After lengthy internal discussions on the impact of the proposed cuts, Interim Police Chief Jon Murad went into the details at Tuesday’s Burlington Police Commission meeting,
“Ten percent cuts for us mean that we lose 12 unfilled positions,” Murad said. “That not only means that the BPD can’t grow, but it also reduces our ability to prevent attrition by leaving no buffer for replacement officers
Murad said the proposal by Mayor Miro Weinberger would cut the department’s training by 70 percent, placing the department “on the razors edge of being able to maintain our current level of service.”
Over the last two weeks, hundreds of people have called in to public forums at various city meetings to request a steeper 30 percent budget cut along with other demands set forth by the Vermont Racial Justice Alliance.
Speaking at Wednesday’s Ward 4 and 7 NPA meeting, city councilors said they’re taking everything into consideration.
“They’ve been advocating and providing perspective about the issue itself,” said Ali Dieng, Ward 7 City Councilor. “This is what we want, this is how business should be done.”
“We’re listening, we’re hearing, and we’ll have to wrestle it out the next week or so, the plan is to try and make a decision on Monday night,’ said Sarah Carpenter, Ward 4 City Councilor.
Some on the Burlington Police Commission, including Chair Jabulani Gamache, are in favor of the proposed cuts. He took questions from residents at Wednesday’s NPA meeting.
“Do I honestly think they could be implemented overnight? I do not think so,” Gamache said. “We can absolutely shift the budget to more social services to deal with transient homeless problems in our downtown area and people who suffer from mental health crises.”
Along with widespread calls for deeper budget cuts, there have been demands from the public regarding the firing of officers Jason Bellavance, Cory Campbell and Joseph Corrow over use of force incidents.
At Tuesday’s police commission meeting, Gamache was planning to discuss a statement that if enacted may have called on those officers to resign.

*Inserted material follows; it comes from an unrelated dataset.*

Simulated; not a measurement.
{"formula": "CsScIn2I6", "space_group": "R3", "property": "relaxed structure and formation energy", "method": {"name": "r²SCAN+rVV10", "program": "our DFT code"}, "notes": ["A learned potential took the relaxation's first steps, and DFT finished it. No distortion of lower symmetry was looked for, except any that an order of spins or orbitals brings, so the crystal may be unstable against one.", "The values with spin–orbit coupling rest on a further run, with no atom moved. All the others leave it out. In our tests on six compounds, our DFT code and VASP differed by 0.01 eV per atom on average in the coupling's effect on the formation energy.", "The hull is built from a list of measured and predicted phases of these elements, in the same method. Most of those were relaxed by a learned potential and then loosely by DFT, which in a few left the potential's cell as it was.", "In our tests the cohesive energies of 22 transition metals missed by 0.4 eV per atom on average, and a compound carries its elements' errors in proportion.", "A label such as In1 counts that element's sites, in the structure's order.", "The formation energy is relative to bcc Cs, hcp Sc (ferromagnetic in r²SCAN+rVV10, unlike the real metal; the moments lower that metal by about 40 meV per Sc atom), fcc In and solid I₂.", "Our list of phases has no other structure of this formula, so none was compared.", "The gap of a halide in r²SCAN+rVV10 is typically 25 to 35% too narrow, by our tests."], "structure": {"cell": {"a": 8.29, "c": 22.859}, "sites": [["Cs", "3a", 0, 0, 0], ["Sc", "3a", 0, 0, 0.4889], ["In", "3a", 0, 0, 0.3029], ["In", "3a", 0, 0, 0.8241], ["I", "9b", 0.0534, 0.7475, 0.4116], ["I", "9b", 0.0592, 0.3704, 0.2266]], "relaxed_in": "r²SCAN+rVV10", "before_relaxation": {"source": "a calculated one from the Alexandria database", "space_group": "R3", "cell": {"a": 8.559, "c": 23.004}, "sites": [["Cs", "3a", 0, 0, 0], ["Sc", "3a", 0, 0, 0.488], ["In", "3a", 0, 0, 0.2985], ["In", "3a", 0, 0, 0.8144], ["I", "9b", 0.0363, 0.7475, 0.4092], ["I", "9b", 0.053, 0.3831, 0.2242]]}}, "values": {"formation_energy_eV_per_atom": -1.075, "energy_above_hull_meV_per_atom": 89, "cohesive_energy_eV_per_atom": 2.98, "band_gap_eV": 1.55, "gap_is_direct": false, "least_direct_gap_eV": 1.58, "density_g_per_cm3": 4.28, "volume_Å3_per_atom": 45.35, "magnetic_order": "none", "formation_energy_with_spin_orbit_eV_per_atom": -1.058, "band_gap_with_spin_orbit_eV": 1.52, "least_direct_gap_with_spin_orbit_eV": 1.54, "dimensions_of_bonding": 3, "is_polar": true, "nearest_neighbours_Å": {"Sc–I": 2.87, "In–I": 3.27, "Cs–I": 3.78}, "neighbours": {"Cs": "6 I (3 at 3.78 and 3 at 3.95 Å) and 1 In at 4.02 Å [CsI₆ octahedron, angles 86 to 99°]", "Sc": "6 I (3 at 2.87 and 3 at 2.94 Å) [ScI₆ octahedron, angles 88 to 94°]", "In1": "6 I (3 at 3.35 and 3 at 3.42 Å) [InI₆ octahedron, angles 73 to 105°]", "In2": "6 I (3 at 3.27 and 3 at 3.49 Å) and 1 Cs at 4.02 Å [InI₆ octahedron, angles 73 to 101°]", "I1": "1 Sc at 2.94 Å, 2 In at 3.27 and 3.42 Å and 1 Cs at 3.78 Å", "I2": "1 Sc at 2.87 Å, 2 In at 3.35 and 3.49 Å and 1 Cs at 3.95 Å"}, "lowest_mixture_of_other_formulas": [{"formula": "Cs3Sc2I9", "space_group": "P6_3/mmc", "share_of_atoms": 0.467, "formation_energy_eV_per_atom": -1.636, "structure_is_from": "the Materials Project"}, {"formula": "InI", "space_group": "Cmcm", "share_of_atoms": 0.4, "formation_energy_eV_per_atom": -0.522, "structure_is_from": "the Materials Project"}, {"formula": "ScI3", "space_group": "R-3", "share_of_atoms": 0.133, "formation_energy_eV_per_atom": -1.437, "structure_is_by_analogy": true}], "energy_above_that_mixture_meV_per_atom": 89}, "notes_on_the_results": {"notes": ["Through its 6 I, Sc shares a face with 1 In, edges with 3 In, and corners with 3 In. Through its 6 I, In1 shares a face with 1 Sc, and corners with 3 Sc and 6 In (In–I–In 117 to 148°). Through its 6 I, In2 shares edges with 3 Sc, and corners with 6 In (In–I–In 117 to 148°). That count leaves out Cs.", "No moments survive from a start with parallel spins.", "The band gap is indirect, from Γ to a point near k = (0.33, −0.13, 0.67). The least direct gap lies at Γ. Here k is in the reciprocal axes of the conventional cell."], "on_the_method": {"known_error": "On compounds with a large volume per atom in our tests, it missed measured formation enthalpies by 0.06 eV per atom and volumes by 1.7% on average. Its competing phases and elements may have used any of our builds. Put on one zero, their energies agreed within 0.13 meV per atom in nine of ten, but about one magnetic run in fifty ended in another state."}}, "run_times": {"relaxation_and_ground_state": ["The learned potential PET-MAD, first guess at the structure, which DFT may not use (10 atoms): 16 s on 4 vCPUs (AMD EPYC).", "Our DFT code, r²SCAN+rVV10 single point, 2 runs (10 atoms): 10 s (16 k-points) and 20 s (25 k-points, spin-polarised) on 4 vCPUs (Intel Xeon).", "Our DFT code, r²SCAN+rVV10 relaxation, 2 runs (10 atoms): 11 s (98 k-points, 2 steps) and 15 s (25 k-points, 7 steps) on 16 vCPUs (Intel Xeon).", "Our DFT code, r²SCAN+rVV10 single point with band energies (10 atoms, 25 k-points, bands at 44 k-points): 17 s on 16 vCPUs (Intel Xeon).", "Our DFT code, r²SCAN+rVV10 single point with band energies (10 atoms, 25 k-points, bands at 18 k-points): 25 s on 4 vCPUs (Intel Xeon).", "Our DFT code, r²SCAN+rVV10+SOC single point with band energies (10 atoms, 16 k-points, bands at 10 k-points): 21 s on 16 vCPUs (Intel Xeon).", "Together these used 22 vCPU-minutes."]}}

City Attorney Eileen Blackwood halted the discussion, insisting that as agents of the city, the commission needs to “stay impartial” and refrain from “comments about officers that can be seen as negative or derogatory.”
Shireen Hart, vice chair of the Burlington Police Commission, couldn’t go into specifics at Wednesday’s NPA meeting, but spoke broadly about use of force incidents.
“I can say that a review of a case we reviewed a year ago versus a review currently would be a very different look based on the policies and what was available to us.”
If the city’s budget passes, Burlington Police Department’s officer capacity would be reduced from 105 to 93. Parking enforcement would also be shifted over to the Department of Public Works.
It would be a 10.2 percent drop in the police department’s overall budget, and Mayor Weinberger intends to put $300,000 toward a new fund for racial equity and police transformation, with the remaining $800,000 going toward reducing the deficit.